Bahrain, rated at Standard & Poor’s second-lowest investment grade of BBB, received more than $6 billion in bids for the bonds it sold in June, suggesting investors are confident in the stability of the nation that was most-affected in the six-member Gulf Cooperation Council by popular unrest in Arab countries last year.

Regional investors bought 43 per cent of the bonds, while 32 per cent were from Europe, 14 per cent from the U.S. and 11 per cent from Asia, the government said in a statement in June.

Bahrain’s five-year credit default swaps fell 70 basis points this quarter to 275 yesterday, the lowest since Aug. 10, 2011, according to CMA, which is owned by McGraw-Hill Cos. and compiles prices quoted by dealers in the privately negotiated market. That outpaced the average 36 basis-point decline to 181 of the four GCC countries for which the contracts are traded.

‘Fairly Favourable’

“The pricing is likely to be similar to Bahraini debt, since we are 70 per cent government-owned,” Alba’s Chief Finance and Supply Officer Tim Murray said on a July 30 conference call from Bahrain’s capital Manama. “All in all, 6 per cent is fairly favourable.”

Alba said on July 23 it hired Paris-based BNP Paribas SA to advise on financing. It plans to use the funds to add a sixth potline to its smelter to produce 400,000 metric tonnes a year, boosting total capacity to 1.3 million tonnes by 2015.

CEO Schmitt predicted on the conference call that aluminium prices will rise to above $2,200 a ton this year as producers cut output and as demand in the Middle East, North America and Japan rises. The price was $1,879 yesterday and climbed to $1,884.50 at 9:05am in London. Higher prices may help boost Alba’s earnings after its second-quarter profit dropped 49 per cent as sales fell 19 per cent.

Output Cuts

GCC metal companies are relying on cheap energy to buck a global trend of shrinking output. Emirates Aluminium Co. in the United Arab Emirates plans to expand capacity to 1.3 million tonnes a year by 2014, while Saudi Arabian Mining Co.’s $10.8 billion venture with Alcoa Inc. includes building a 740,000 ton- a-year smelter by 2013.

“The sort of thing that may raise eyebrows are a negative price outlook for aluminium and the other plant expansions going on in the Middle East,” Jarmo Kotilaine, chief economist at Jeddah-based National Commercial Bank, said by phone on July 31. “But many people feel that the aluminium price correction has been excessive, while regional capacity expansions are premised on forecast growth in demand.”

Alba has fared better than global competitors, with production in the first half of 2012 rising 1.7 per cent and exceeding its own forecast.
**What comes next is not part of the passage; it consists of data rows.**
Estimates only: a machine-learned model predicted what each named method would give, and no value below is a calculation or measurement. Some random noise has been added.

With ML-HSE, the pair binding energy (neutral pair from neutral constituents, isolated defects minus complex) for the Al-Ta pair (Al$_{\mathrm{i}}$–Ta$_{\mathrm{i}}$) in zinc-blende SiGe (long-range-ordered alloy) is 1.05 eV.
Turning to a calcium–tungsten defect pair (Ca_Ge–W_i) in zinc-blende SiGe (an ordered alloy), the ML-HSE E_bind for neutral pair from neutral constituents (isolated defects minus complex) amounts to 2.0 eV.
Note on Ge on the Si sublattice at the Si(110) face beneath a layer of Pt2Si (remark: an idealized interface): interface segregation energy (lowest-energy interface site minus semiconductor bulk site) with ML-r²SCAN is about 0.33 eV.
System: substitutional As placed at the Er5Si3-on-Si(001) interface (remark: an idealized interface); functional: ML-r²SCAN; segregation energy (energy change on moving the dopant from inside the semiconductor to its most stable interface site): about -1.5 eV.
In this work, the pair binding energy (neutral defects, isolated defects minus complex) for a zinc–phosphorus defect pair (Zn_Mo–P_S) in 2H-MoS₂ (P6₃/mmc) at the ML-HSE level is about 0.2 eV.
The ML-r2SCAN+rVV10 number for the relaxed interfacial work of separation of Co(0001) bonded to wolframite-type MgWO4(010) with S at 5.8 atoms per nm² in between (remark: this method failed a lab check: a work of adhesion's change between two substrates) is 0.5 J m⁻².
Density functional theory with ML-HSE puts the pair binding energy for neutral pair from neutral constituents (positive if bound) for the aluminum-titanium pair (Alᵢ–Ti_C) in cubic diamond (C) at 3.4 eV.
Modelling the Br_Ge-B_Ge associate in zinc-blende Si0.5Ge0.5 (F-43m, atomically ordered alloy) with ML-HSE, one finds that the binding energy Eb for neutral defects (energy cost of separating the pair) is about 1.67 eV.
[ML-HSE] The binding energy (positive if they attract) (between neutral defects) for a defect pair of iron incorporated on the hafnium sublattice and an oxygen vacancy defect in zircon-type HfSiO4 is about 4.73 eV.

Calculated results with some random noise added

The F-on-O substitution and substitutional N on the O site side by side in Hf0.5Zr0.5O2 in hafnia's polar orthorhombic form, with Hf and Zr in alternate (001) planes was studied in approximate HSE06, where its defect-pair binding energy for F_O(+1) + N_O(-1) → F_O–N_O(0) equals 0.54 eV.

Within approximate HSE06, Mn on Ga's site next to Si on Ga's site in wurtzite GaN is found to have a binding energy (positive if they attract) (Mn_Ga(+1) + Si_Ga(+1) → Mn_Ga–Si_Ga(+2)) of -0.36 eV.

Within approximate HSE06, a vacancy on the Zn sublattice and an empty Zn lattice site side by side in sphalerite ZnTe (remark: the host may rearrange around v_Zn–v_Zn(0); v_Zn–v_Zn can rearrange into a lower defect) is found to have a neutral complex dissociation energy of 1.07 eV.

Within approximate HSE06, one H atom in an interstitial position with Ti substituting for Mg as its nearest neighbour in rock-salt MgO is found to have a binding energy (positive if they attract) (Ti_Mg(+2) + H_i(+1) → Ti_Mg–H_i(+3)) of -0.97 eV.

O on Se's site next to P on Se's site in bulk 2H-WSe2 was studied in approximate HSE06, where its binding energy when E_F lies at the valence band's top equals 0.15 eV.

Within approximate HSE06, Sb at a site normally held by Si and Pt occupying one Si site side by side in diamond cubic Si (Fd-3m) is found to have a charge-neutral pair binding energy of 0.59 eV.

F on O's site next to N on O's site in monoclinic ZrO2 was studied in approximate HSE06, where its binding energy (Fermi level at the conduction band's bottom) equals 0.38 eV.

Within approximate HSE06, the nearest-neighbour pair of substitutional Sn on the Hf site and Sn at a site normally held by Hf in monoclinic HfO2 is found to have a binding energy (positive if they attract) (Sn_Hf(0) + Sn_Hf(0) → Sn_Hf–Sn_Hf(0)) of 0.17 eV.

Within approximate HSE06, F at an O site beside Al substituting for Si in zircon-type ZrSiO4 is found to have a fixed-charge binding energy (q = 0) of 0.7 eV.

Within approximate HSE06, the F_O substitutional defect immediately neighbouring the V_Si defect in α-quartz SiO2 (remark: F_O–v_Si(-3) may not be converged; the host may rearrange around v_Si(-2)) is found to have a binding energy (positive if they attract) (F_O(-1) + v_Si(-2) → F_O–v_Si(-3)) of 5.87 eV.

Within approximate HSE06, Ga occupying one Zn site as a nearest neighbour of the V_Zn defect in wurtzite ZnO (P63mc) is found to have a complex binding energy, Ga_Zn(+1) + v_Zn(0) → Ga_Zn–v_Zn(+1) of 0.63 eV.

The oxygen vacancy paired with interstitial hydrogen in rutile TiO2 was studied in approximate HSE06 (remark: sensitive to the host's soft mode; the atom fills the vacancy), where its binding energy for all-neutral constituents equals 0.74 eV.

Rio Tinto Group, the world’s second- largest producer, said last month it reduced output by 15 per cent at a New Zealand plant and Norway’s Norsk Hydro ASA said in June that it would shut 120,000 tonnes of capacity in Australia.

Building Capacity

Unresolved political tension in the nation of 1.2 million has affected borrowing costs. The yield on Bahrain’s dollar- denominated debt due 2022 was 6.05 per cent today, according to data compiled by Bloomberg. The yield on Russia’s similarly rated 4.5 per cent bonds also maturing in 2022 was 3.15 per cent and that on the 5.591 per cent 2021 bonds of Dubai, which avoided default in 2009, was 4.86 per cent.

Tensions have simmered since the government cracked down on mass protests last year with the help of troops from allies including Saudi Arabia. The mostly Shiite demonstrators are demanding more civil rights from the Sunni Muslim rulers.

Bahrain Mumtalakat Holding Co. BSC, which owns the government’s stake in Alba, last week set up a 3 billion-ringgit ($968 million) Islamic bond program. The yield on Mumtalakat’s 5 per cent notes maturing June 2015 dropped 140 basis points this year to 4.34 per cent today, data compiled by Bloomberg show.

“There is clearly the view that Bahraini risk is not that different from the rest of the region because there is a regional commitment to support the regime,” said National Commercial’s Kotilaine. “The sovereign issue showed demand is there, although it shows that demand is conditional on the extra premium being there.”